Samsung Electronics has temporarily suspended production of its Galaxy Note 7 smartphones following reports of fires in replacement devices, according to South Korean media.
Monday’s move is a further setback for the technology giant in the midst of its worst ever phone recall crisis.
"[Samsung] still hasn’t confirmed that it has definitely halted production of the Galaxy Note 7 but it has released a statement for the first time today, Monday, in the last hour or so, saying that it is ‘temporarily adjusting the Galaxy Note 7 schedule to take further steps to ensure quality and safety matters’," Al Jazeera’s Harry Fawcett said, reporting from Seoul.
The Yonhap News Agency reported that Samsung’s decision to halt Note 7 production was done in cooperation with authorities in China and the US, citing an unnamed source at a Samsung partner company.
"If the Note 7 is allowed to continue it could lead to the single greatest act of brand self-destruction in the history of modern technology," Eric Schiffer, brand strategy expert and chairman of Reputation Management Consultants, told Reuters news agency.
"Samsung should arrest the sale of Note 7’s and protect the safety of their clients before profits and ultimately as a byproduct protect Samsung. Samsung needs to take a giant write-down and cast the Note 7 to the engineering hall of shame next to the Ford Pinto."
On Sunday, US telecommunications firm AT&T and German rival T-Mobile said they would halt exchanges of recalled Samsung Galaxy Note 7s pending further investigations.
The announcement saw Samsung’s share price plunge by as much as four percent in early morning trade on Monday - even before the Yonhap report came out.
At midday, Samsung shares were trading at 1.65 million won - down 3.2 percent from Friday’s close.
AT&T said it would still offer customers the option to exchange Galaxy Note 7s for another Samsung smartphone or another device of their choice.
T-Mobile said it was halting sales of the smartphone, as well as the exchanges.
Australia’s largest carrier, Telstra Corp, said Samsung had paused supply of new Note 7s to the company.

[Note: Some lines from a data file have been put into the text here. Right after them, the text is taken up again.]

| compound | symmetry | functional | remark | result |
|---|---|---|---|---|
| Mg5Ga2 on β-Ga2O3(-201) | - | ML-r2SCAN with HSE06 band edges | this method failed a lab check | electron barrier -0.3 eV |
| Sr2PtAgN | No. 123 | ML-r2SCAN+rVV10 | - | plasma frequency 4.0 eV |
| amorphous Te67Ge19Bi9Nb5 oxide | - | ML-r2SCAN+rVV10 | a learned potential made the glass | formation energy -1.3 eV/atom |
| ScBr2Cl | No. 12 | ML-r2SCAN+rVV10 | - | hole mass 1.4 m_e |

{"compound": "Be2WFe", "space_group": "Pmma, No. 51", "method": "ML-r2SCAN", "Im ε_inter at ħω = 3 eV": 16.7}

"Analysts are saying [the recall] coud cost between two and five billion dollars, and that was even before this latest development," said Fawcett, adding that some 2.5 million phones worldwide would need to be replaced.
Major airlines and airport authorities again urged passengers to stop using the phone on board.

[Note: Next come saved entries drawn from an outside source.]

Output of a DFT surrogate for possibly hypothetical materials:

Calculations on the (001) surface of KAgIn2Se4 in Cmcm with ML-r2SCAN+rVV10 yield an ionization potential (IP) of 5.18 eV.
Calculations on Ba0.5Ca0.5HfO3/Sr0.5Ca0.5ZrO3 on BiSc0.25In0.75O3(001) with an ML model of a dielectric-dependent hybrid + spin-orbit coupling (remark: this method failed a lab check) yield a valence-band edge of Ba0.5Ca0.5HfO3 above that of Sr0.5Ca0.5ZrO3 of 0.02 eV.
With ML-r2SCAN+rVV10, we obtain for R-3m Sb2Te2Se(0001) on P21/c Ca3WO6(10-1) (remark: this method failed a lab check) a W_sep of 0.37 J/m².
Calculations on Si0.0625Ge0.9375/Al0.4375Ga0.5625As on GaAs0.75Sb0.25(001) with ML-HSE06 + spin-orbit coupling (remark: this method failed a lab check) yield a conduction-band edge of Al0.4375Ga0.5625As above that of Si0.0625Ge0.9375 of 0.38 eV.
With ML-r2SCAN+rVV10 with HSE06 band edges, we obtain for P-4m2 AlInP2(100) [zincblende (110)] on Fd-3m C(100) a valence-band edge of AlInP2 above that of C of -0.27 eV.
Calculations on KNa2BaFeTi3Mo4O18 in P1 with ML-r2SCAN+U (remark: without LO-TO splitting) yield a highest optical phonon frequency at Γ of 798 cm-1.
With ML-r2SCAN+rVV10, we obtain for amorphous Ta58Mo22La12Si8 oxide (remark: a learned potential made the glass) a Young's modulus of 72 GPa.
Calculations on Be5Sb2Te4 (01-12) in P-3m1, no. 164 with ML-r2SCAN+rVV10 yield a specific surface energy of 0.57 J/m².
Calculations on a MgAu contact on ZnSe(001) with ML-r²SCAN yield an interface energy E_int of 0.15 J/m².
Calculations on the Ru host with Ta solute at T = 700 K with ML-r²SCAN yield a free energy change per solute atom on segregation from the bulk to grain boundaries of -0.25 eV.
Calculations on the (10-13) surface of TaBiP in P-3m1 with ML-r²SCAN yield a specific surface energy of 0.57 J/m².
Calculations on a Ti2AlC contact on 3C-SiC(001) with ML-r2SCAN with HSE06 band edges (remark: this method failed a lab check) yield a barrier height Φ_Bn of 0.20 eV.
With ML-r2SCAN+rVV10, we obtain for two-layer VCdTe4 (remark: this method failed a lab check) a work of separation W_sep of 0.379 J/m².
Calculations on Mg0.375Hg0.625Te/Mg0.4375Hg0.5625Te (substrate: CdTe(001)) with ML-HSE06 + spin-orbit coupling (remark: this method failed a lab check) yield a valence-band edge of Hg0.625Mg0.375Te above that of Hg0.5625Mg0.4375Te of 0.08 eV.
Calculations on the (010) surface of CsTeCl5 in Pbcm with ML-r2SCAN+rVV10 yield an ionization potential (IP) of 7.09 eV.
Calculations on an YAs contact on GaSb(001) with ML-r2SCAN with HSE06 band edges (remark: this method failed a lab check) yield a barrier height Φ_Bn of 0.40 eV.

"In light of recent incidents and concerns raised about Samsung Galaxy Note 7 devices, passengers are strongly advised not to turn on or charge these devices on board aircraft and not to stow them in any checked baggage," Hong Kong International Airport said on its website on Monday.
Singapore Airlines also said on Monday the powering up and charging of Note 7s is prohibited on all its flights.